Merge customer database with upgraded version without data loss

Welcome to the MongoDB Community Forums @Nand_Sharma !

It sounds like your database version changes are referring to application schema rather than MongoDB server upgrades. If so, I believe the feature you are describing is “schema migration”, which is not handled directly by the MongoDB server (and strictly speaking, not a requirement for all use cases). However, there are quite a few libraries and language-agnostic schema migration tools.

The general pattern for schema migration tools is:

  • Individual schema migrations have an associated script where you write functions for upgrade (and optionally, downgrade) paths. Developers usually find it convenient to write migration scripts using the same language/driver as their application.

  • Each migration script has a unique ID and is typically named with a convention that ensures migrations are run in a predictable order.
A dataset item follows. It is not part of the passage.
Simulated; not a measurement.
{"formula": "TbB2", "space_group": "P6/mmm", "property": "a structure, formation energy and energy above competing phases from up to four learned potentials", "method": {"name": "a look by learned potentials, starting from the crystal as relaxed in r²SCAN", "program": "UPET 0.3.1; MACE 0.3.16; ASE 3.30", "run_in": "the learned potential PET-OMat", "as_run": ["Learned potentials relaxed the crystal again, with its symmetry kept, so the structure and all values here come from their relaxations and not from DFT's. They give no moments and no gap. This is PET-OMat's structure."], "in_general": "Up to four learned potentials, and not DFT, relax the crystal, its elements and its likeliest competing phases: PET-MAD 1.6 and PET-OMATPES, which learned r²SCAN, and PET-OMat and MACE-MPA-0, which learned PBE. The first that suits it gives the values. None has dispersion or tells magnetic orders apart. For nine in ten dense, nonmagnetic crystals, volume was within 1% of r²SCAN's, and energy above competing phases within 25 meV per atom. ASE relaxes each structure, and our own scripts compare their energies. A gas is taken as a solid, with a fixed correction to r²SCAN's gas in the potentials that learned that functional.", "caveats": ["PET-OMat learned PBE, so this tool's usual accuracy against r²SCAN doesn't hold here. In our tests its volumes were typically 2% larger than r²SCAN's, and its formation energies up to 0.3 eV per atom higher, though most of that cancelled in the energy above competing phases.", "Our PAW files hold the 4f electrons of Tb in the core, as those of a trivalent ion, so its 4f moments and levels are left out unless a method treats that shell by name."]}, "notes": ["potential | learned from | space group | volume (Å³ per atom) | formation energy (eV per atom) | height above the lowest mixture (meV per atom)", "PET-MAD is left out, since it didn't learn Tb soundly. PET-OMATPES is left out, since it learned Tb with 4f in the valence, where our DFT holds it in the core.", "PET-OMat learned PBE, so this tool's usual accuracy against r²SCAN doesn't hold here. In our tests its volumes were typically 2% larger than r²SCAN's, and its formation energies up to 0.3 eV per atom higher, though most of that cancelled in the energy above competing phases.", "Fixed settings of the potentials' relaxations of a crystal and its competing phases, unless a run says otherwise: BFGS moves the atoms and the cell together, in steps of up to 0.15 Å, until the forces are under 0.003 eV/Å or ten energies in a row lie within 0.04 meV per atom. It stops after 300 steps, or fewer in a cell of over 20 atoms, and has then settled only if its energy moved by under 2 meV per atom in the last fifth of those steps."], "values": {"volume_in_a_learned_potential_at_its_own_relaxed_structure_in_Å³_per_atom": 12.29, "formation_energy_in_a_learned_potential_at_its_own_relaxed_structures_in_eV_per_atom": -0.528, "energy_above_competing_phases_in_a_learned_potential_at_its_own_relaxed_structures_in_meV_per_atom": 32}, "structure": {"cell": {"a": 3.302, "c": 3.904}, "sites": [["Tb", "1a", 0, 0, 0], ["B", "2d", "1/3", "2/3", 0.5]], "relaxed_in": "r²SCAN", "starting_structure": "a measured one from the Crystallography Open Database"}, "notes_on_the_results": {"notes": ["Learned potentials relaxed the crystal again, with its symmetry kept, so the structure and all values here come from their relaxations and not from DFT's. They give no moments and no gap. This is PET-OMat's structure.", "Relaxed TbB₂: space group P6/mmm, 3 atoms in the primitive cell, 12.29 Å³ per atom, 8.13 g/cm³", "{\"group\": \"P6/mmm\", \"cell\": {\"a\": 3.302, \"c\": 3.904}, \"sites\": [[\"Tb\", \"1a\", 0, 0, 0], [\"B\", \"2d\", \"1/3\", \"2/3\", 0.5]]}", "Neighbours: Tb has 12 B at 2.73 Å and 6 Tb at 3.30 Å. B has 3 B at 1.91 Å and 6 Tb at 2.73 Å.", "PET-OMat | PBE | P6/mmm | 12.29 | −0.528 | 32", "MACE-MPA-0 | PBE | P6/mmm | 12.06 | −0.549 | 39", "Each potential's energies are on its own scale. It relaxed the elements too, and the listed phases that were likeliest to compete: 3 compounds of other formulas. In PET-OMat the energy above these competing phases is 32 meV per atom, which is the height above the mixture.", "In each potential, the lowest mixture is 93% Tb₂B₅ (structure by analogy, space group P2_1/c) and 7% elemental Tb (space group P6_3/mmc), by atoms.", "Relaxing the crystal took one step in PET-OMat and 5 steps in MACE-MPA-0."]}, "run_times": {"this_calculation": ["The learned potentials MACE-MPA-0 and PET-OMat, relaxation in each, 7 runs: from 11 s (3 atoms) to 30 s (28 atoms) on 4 vCPUs (AMD EPYC), summing to 2.1 min.", "The learned potentials MACE-MPA-0, PET-MAD, PET-OMat and PET-OMATPES, relaxation in each (12 atoms): 28 s on 4 vCPUs (AMD EPYC).", "Together these used 10 vCPU-minutes."]}}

  • Migration scripts can be checked into source control and versioned & packaged with your application release. A database instance could be upgraded to 1.2.3 from any prior version by applying all outstanding migration scripts in a predictable order.
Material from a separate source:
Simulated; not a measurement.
{"formula": "BaY4Te6", "space_group": "Cmcm", "property": "orbital make-up of the electronic states", "method": {"name": "r²SCAN+rVV10, with Löwdin's projections of the states", "program": "our DFT code", "known_error": "In our tests on 61 crystals, our DFT code and VASP agreed within 0.05 eV on a centre and 1 point on a share nine times in ten, but another choice of orbitals often changes a share by 10 to 60% of itself, and typically moves a centre by 0.1 eV, or by 0.3 for an early metal's d and 0.7 for a metal's p."}, "notes": ["Our DFT code projects the states on free atoms' orbitals, made orthogonal by Löwdin's method, and our own script averages over energy, so counts and shares are approximate.", "A shell's centre is the mean energy of the middle 80% of its filled states, over all its element's atoms, and its marks are the means around their 10% and 90% points. Its count includes its share of the bonds, so a formally empty shell has one too.", "Energies are from the Fermi level, and states are counted down to −17 eV. A shell may have gaps between its marks, so its centre is a mean and needn't be a level. Weight in a distant band can pull a mark far out, and the centre too.", "Densities of states are of both spins, and are converged to about 5%, except beside narrow peaks and in dips. Those at the Fermi level are averaged over about 0.1 eV, so beside a steep edge they take in its tail.", "The rest of the states lies in shells that aren't named, such as most elements' outer s, or in no orbital, as between the atoms. Most metals' empty p shells aren't projected on, so their neighbours' counts and shares take in part of that weight.", "The empty d shell of Ba is projected on for the shares, and not for the counts.", "The d shells of Ba and Y are wide enough to take in part of the neighbours' states, so their weight in the filled states and at the Fermi level can be too high.", "These states are calculated without spin–orbit coupling, which would split Ba 5p and Te 5p."], "structure": {"cell": {"a": 4.422, "b": 14.361, "c": 22.63}, "sites": [["Ba", "4c", 0, 0.1605, 0.25], ["Y", "8f", 0, 0.0923, 0.6251], ["Y", "8f", 0, 0.3592, 0.537], ["Te", "4a", 0, 0, 0], ["Te", "4c", 0, 0.8404, 0.25], ["Te", "8f", 0, 0.2675, 0.0883], ["Te", "8f", 0, 0.4553, 0.6571]], "relaxed_in": "r²SCAN+rVV10", "starting_structure": "a calculated one from the Alexandria database"}, "values": {"filled_shells": {"Ba 5p": {"electrons_per_atom": 6.0, "centre_eV": -14.37, "lower_mark_eV": -14.5, "upper_mark_eV": -13.6}, "Y 4d": {"electrons_per_atom": 2.1, "centre_eV": null, "lower_mark_eV": null, "upper_mark_eV": -0.3}, "Te 5s": {"electrons_per_atom": 1.7, "centre_eV": -12.08, "lower_mark_eV": -13.0, "upper_mark_eV": -10.9}, "Te 5p": {"electrons_per_atom": 4.7, "centre_eV": -3.71, "lower_mark_eV": -5.2, "upper_mark_eV": -2.2}}, "states_at_the_fermi_level_per_eV_per_atom": 0.36, "mean_states_per_eV_per_atom_in_ranges_from_the_fermi_level": {"−1.5 to 0 eV": 0.12, "−0.3 to 0 eV": 0.32, "0 to 0.3 eV": 0.43, "0 to 1.5 eV": 0.63}, "shares_at_the_fermi_level_percent": {"Y 4d": 79, "Te 5p": 11, "Ba 5d": 3, "Te 5s": 1, "the rest": 7}, "states_at_the_fermi_level_per_eV_per_atom_of_its_element": {"Ba 5d": 0.1, "Y 4d": 0.79, "Te 5s": 0.004, "Te 5p": 0.072}}, "ground_state": {"method": "r²SCAN+rVV10", "program": "our DFT code", "energy_above_hull_meV_per_atom": 27, "magnetic_order": "none"}, "notes_on_the_results": {"notes": ["Part of Y 4d lies far down, among the s bands, which pull its lower mark down to −9.5 eV, and can pull its centre too, which comes out at −3.61 eV, so neither is given as a value.", "Within 1.5 eV of the Fermi level the density of states, per eV and atom and averaged over about 0.1 eV, is highest (1.25) at the upper end of that range. Unaveraged, it is under 0.002, as in a gap or a very light band, from about −1.38 to −1.18 eV."]}, "run_times": {"this_property": ["Our DFT code, r²SCAN+rVV10 single point with density of states, 2 runs (22 atoms, 243 k-points, 768-point k-mesh for the density of states): 5.2 to 5.5 min each on 16 vCPUs (Intel Xeon).", "Of these, the runs added for the analysis of the shells (methods run: r²SCAN+rVV10) used 89 vCPU-minutes.", "Of these, the runs added for the analysis of the Fermi level (methods run: r²SCAN+rVV10) used 82 vCPU-minutes.", "A calculation may also rest on runs that weren't added for it."]}}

  • The migration tool keeps track of migrations that have already been applied to the local database (usually, in the database itself) so migrations are not applied more than once.

No change in schema

You mentioned mongodump/mongorestore, but if there are no schema changes you could take a mongodump backup but wouldn’t need to restore.

A column removed or added:

This could be done via a migration script, but I’d definitely backup before destructive changes.

A difficult situation where let suppose in the Customer collection in 2.0.0 we split the column name into first, middle, and last name or move address to another collection, and the client database is at version 1.0.3.

This sort of data manipulation could be also done via a migration script.

A basic example of this sort of schema migration tool is mongo-migrate for Node.js.